--- Work task ---
Print out the full listing exactly as it reads.

--- Dataset content ---
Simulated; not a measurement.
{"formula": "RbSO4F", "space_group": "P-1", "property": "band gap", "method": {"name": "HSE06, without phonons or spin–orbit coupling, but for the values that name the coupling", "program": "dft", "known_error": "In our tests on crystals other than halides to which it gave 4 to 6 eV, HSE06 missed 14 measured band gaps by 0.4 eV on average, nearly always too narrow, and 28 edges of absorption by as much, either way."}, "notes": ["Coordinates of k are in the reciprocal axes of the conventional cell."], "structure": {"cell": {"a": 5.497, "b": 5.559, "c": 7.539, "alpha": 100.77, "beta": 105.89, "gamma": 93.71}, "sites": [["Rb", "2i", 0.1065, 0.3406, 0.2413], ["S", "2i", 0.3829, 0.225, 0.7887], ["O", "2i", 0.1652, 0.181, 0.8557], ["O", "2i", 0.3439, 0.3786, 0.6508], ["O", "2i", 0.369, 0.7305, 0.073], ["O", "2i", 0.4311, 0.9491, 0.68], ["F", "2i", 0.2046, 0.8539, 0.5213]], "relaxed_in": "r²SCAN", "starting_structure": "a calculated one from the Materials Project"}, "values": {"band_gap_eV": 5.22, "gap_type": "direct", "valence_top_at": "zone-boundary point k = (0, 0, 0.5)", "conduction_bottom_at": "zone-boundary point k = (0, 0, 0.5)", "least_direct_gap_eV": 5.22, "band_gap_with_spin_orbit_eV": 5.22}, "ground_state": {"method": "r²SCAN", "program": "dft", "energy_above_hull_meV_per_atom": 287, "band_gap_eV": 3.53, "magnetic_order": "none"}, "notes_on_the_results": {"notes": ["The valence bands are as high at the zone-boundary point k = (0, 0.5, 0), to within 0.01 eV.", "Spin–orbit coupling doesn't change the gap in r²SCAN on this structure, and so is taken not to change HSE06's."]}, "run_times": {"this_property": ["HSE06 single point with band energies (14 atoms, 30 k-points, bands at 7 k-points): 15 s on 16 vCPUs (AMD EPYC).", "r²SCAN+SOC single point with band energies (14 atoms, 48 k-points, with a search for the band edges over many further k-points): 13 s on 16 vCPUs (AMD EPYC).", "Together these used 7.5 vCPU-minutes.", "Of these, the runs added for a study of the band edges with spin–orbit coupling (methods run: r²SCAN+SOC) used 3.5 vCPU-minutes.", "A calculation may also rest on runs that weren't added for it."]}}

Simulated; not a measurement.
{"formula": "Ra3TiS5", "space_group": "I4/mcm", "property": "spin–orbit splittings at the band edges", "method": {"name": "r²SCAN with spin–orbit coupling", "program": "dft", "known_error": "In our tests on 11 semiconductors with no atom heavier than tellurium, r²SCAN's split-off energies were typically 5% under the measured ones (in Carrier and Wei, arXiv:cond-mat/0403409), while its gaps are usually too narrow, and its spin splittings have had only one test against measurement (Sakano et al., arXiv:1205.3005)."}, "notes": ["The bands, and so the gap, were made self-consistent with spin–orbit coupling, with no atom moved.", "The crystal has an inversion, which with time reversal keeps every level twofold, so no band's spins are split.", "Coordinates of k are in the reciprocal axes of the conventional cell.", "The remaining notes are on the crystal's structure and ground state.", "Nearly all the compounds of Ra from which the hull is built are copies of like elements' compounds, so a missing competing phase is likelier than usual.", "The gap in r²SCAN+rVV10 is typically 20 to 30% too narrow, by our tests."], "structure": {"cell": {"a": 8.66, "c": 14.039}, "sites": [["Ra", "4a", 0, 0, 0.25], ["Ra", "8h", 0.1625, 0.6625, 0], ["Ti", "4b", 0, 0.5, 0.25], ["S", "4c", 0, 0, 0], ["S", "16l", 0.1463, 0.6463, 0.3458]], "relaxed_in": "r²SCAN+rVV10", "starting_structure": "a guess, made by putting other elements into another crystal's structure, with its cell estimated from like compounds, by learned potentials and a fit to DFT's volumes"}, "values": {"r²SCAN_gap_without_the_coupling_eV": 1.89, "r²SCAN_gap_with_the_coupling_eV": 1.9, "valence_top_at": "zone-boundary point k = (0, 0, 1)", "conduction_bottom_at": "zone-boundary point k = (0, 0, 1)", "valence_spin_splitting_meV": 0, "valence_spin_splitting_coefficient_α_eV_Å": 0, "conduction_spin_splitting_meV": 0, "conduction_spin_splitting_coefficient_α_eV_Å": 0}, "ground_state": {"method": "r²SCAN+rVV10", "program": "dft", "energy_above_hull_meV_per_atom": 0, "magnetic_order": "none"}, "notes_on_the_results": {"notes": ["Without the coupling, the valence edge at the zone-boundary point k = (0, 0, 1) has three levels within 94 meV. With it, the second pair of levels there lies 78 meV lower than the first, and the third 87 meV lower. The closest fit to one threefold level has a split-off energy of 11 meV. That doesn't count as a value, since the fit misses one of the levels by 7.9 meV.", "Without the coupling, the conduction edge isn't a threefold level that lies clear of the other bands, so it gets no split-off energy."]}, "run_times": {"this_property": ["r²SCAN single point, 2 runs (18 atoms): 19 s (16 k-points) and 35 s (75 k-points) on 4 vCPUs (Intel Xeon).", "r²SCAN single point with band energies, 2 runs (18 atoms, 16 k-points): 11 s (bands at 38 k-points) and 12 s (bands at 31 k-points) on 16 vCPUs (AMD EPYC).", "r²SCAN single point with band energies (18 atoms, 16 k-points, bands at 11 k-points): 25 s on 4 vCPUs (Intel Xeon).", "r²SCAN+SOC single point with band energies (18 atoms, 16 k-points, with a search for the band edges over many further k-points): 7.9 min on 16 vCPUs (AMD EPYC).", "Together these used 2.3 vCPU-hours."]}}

--- Exercise output ---
Simulated; not a measurement.
{"formula": "RbSO4F", "space_group": "P-1", "property": "band gap", "method": {"name": "HSE06, without phonons or spin–orbit coupling, but for the values that name the coupling", "program": "dft", "known_error": "In our tests on crystals other than halides to which it gave 4 to 6 eV, HSE06 missed 14 measured band gaps by 0.4 eV on average, nearly always too narrow, and 28 edges of absorption by as much, either way."}, "notes": ["Coordinates of k are in the reciprocal axes of the conventional cell."], "structure": {"cell": {"a": 5.497, "b": 5.559, "c": 7.539, "alpha": 100.77, "beta": 105.89, "gamma": 93.71}, "sites": [["Rb", "2i", 0.1065, 0.3406, 0.2413], ["S", "2i", 0.3829, 0.225, 0.7887], ["O", "2i", 0.1652, 0.181, 0.8557], ["O", "2i", 0.3439, 0.3786, 0.6508], ["O", "2i", 0.369, 0.7305, 0.073], ["O", "2i", 0.4311, 0.9491, 0.68], ["F", "2i", 0.2046, 0.8539, 0.5213]], "relaxed_in": "r²SCAN", "starting_structure": "a calculated one from the Materials Project"}, "values": {"band_gap_eV": 5.22, "gap_type": "direct", "valence_top_at": "zone-boundary point k = (0, 0, 0.5)", "conduction_bottom_at": "zone-boundary point k = (0, 0, 0.5)", "least_direct_gap_eV": 5.22, "band_gap_with_spin_orbit_eV": 5.22}, "ground_state": {"method": "r²SCAN", "program": "dft", "energy_above_hull_meV_per_atom": 287, "band_gap_eV": 3.53, "magnetic_order": "none"}, "notes_on_the_results": {"notes": ["The valence bands are as high at the zone-boundary point k = (0, 0.5, 0), to within 0.01 eV.", "Spin–orbit coupling doesn't change the gap in r²SCAN on this structure, and so is taken not to change HSE06's."]}, "run_times": {"this_property": ["HSE06 single point with band energies (14 atoms, 30 k-points, bands at 7 k-points): 15 s on 16 vCPUs (AMD EPYC).", "r²SCAN+SOC single point with band energies (14 atoms, 48 k-points, with a search for the band edges over many further k-points): 13 s on 16 vCPUs (AMD EPYC).", "Together these used 7.5 vCPU-minutes.", "Of these, the runs added for a study of the band edges with spin–orbit coupling (methods run: r²SCAN+SOC) used 3.5 vCPU-minutes.", "A calculation may also rest on runs that weren't added for it."]}}

Simulated; not a measurement.
{"formula": "Ra3TiS5", "space_group": "I4/mcm", "property": "spin–orbit splittings at the band edges", "method": {"name": "r²SCAN with spin–orbit coupling", "program": "dft", "known_error": "In our tests on 11 semiconductors with no atom heavier than tellurium, r²SCAN's split-off energies were typically 5% under the measured ones (in Carrier and Wei, arXiv:cond-mat/0403409), while its gaps are usually too narrow, and its spin splittings have had only one test against measurement (Sakano et al., arXiv:1205.3005)."}, "notes": ["The bands, and so the gap, were made self-consistent with spin–orbit coupling, with no atom moved.", "The crystal has an inversion, which with time reversal keeps every level twofold, so no band's spins are split.", "Coordinates of k are in the reciprocal axes of the conventional cell.", "The remaining notes are on the crystal's structure and ground state.", "Nearly all the compounds of Ra from which the hull is built are copies of like elements' compounds, so a missing competing phase is likelier than usual.", "The gap in r²SCAN+rVV10 is typically 20 to 30% too narrow, by our tests."], "structure": {"cell": {"a": 8.66, "c": 14.039}, "sites": [["Ra", "4a", 0, 0, 0.25], ["Ra", "8h", 0.1625, 0.6625, 0], ["Ti", "4b", 0, 0.5, 0.25], ["S", "4c", 0, 0, 0], ["S", "16l", 0.1463, 0.6463, 0.3458]], "relaxed_in": "r²SCAN+rVV10", "starting_structure": "a guess, made by putting other elements into another crystal's structure, with its cell estimated from like compounds, by learned potentials and a fit to DFT's volumes"}, "values": {"r²SCAN_gap_without_the_coupling_eV": 1.89, "r²SCAN_gap_with_the_coupling_eV": 1.9, "valence_top_at": "zone-boundary point k = (0, 0, 1)", "conduction_bottom_at": "zone-boundary point k = (0, 0, 1)", "valence_spin_splitting_meV": 0, "valence_spin_splitting_coefficient_α_eV_Å": 0, "conduction_spin_splitting_meV": 0, "conduction_spin_splitting_coefficient_α_eV_Å": 0}, "ground_state": {"method": "r²SCAN+rVV10", "program": "dft", "energy_above_hull_meV_per_atom": 0, "magnetic_order": "none"}, "notes_on_the_results": {"notes": ["Without the coupling, the valence edge at the zone-boundary point k = (0, 0, 1) has three levels within 94 meV. With it, the second pair of levels there lies 78 meV lower than the first, and the third 87 meV lower. The closest fit to one threefold level has a split-off energy of 11 meV. That doesn't count as a value, since the fit misses one of the levels by 7.9 meV.", "Without the coupling, the conduction edge isn't a threefold level that lies clear of the other bands, so it gets no split-off energy."]}, "run_times": {"this_property": ["r²SCAN single point, 2 runs (18 atoms): 19 s (16 k-points) and 35 s (75 k-points) on 4 vCPUs (Intel Xeon).", "r²SCAN single point with band energies, 2 runs (18 atoms, 16 k-points): 11 s (bands at 38 k-points) and 12 s (bands at 31 k-points) on 16 vCPUs (AMD EPYC).", "r²SCAN single point with band energies (18 atoms, 16 k-points, bands at 11 k-points): 25 s on 4 vCPUs (Intel Xeon).", "r²SCAN+SOC single point with band energies (18 atoms, 16 k-points, with a search for the band edges over many further k-points): 7.9 min on 16 vCPUs (AMD EPYC).", "Together these used 2.3 vCPU-hours."]}}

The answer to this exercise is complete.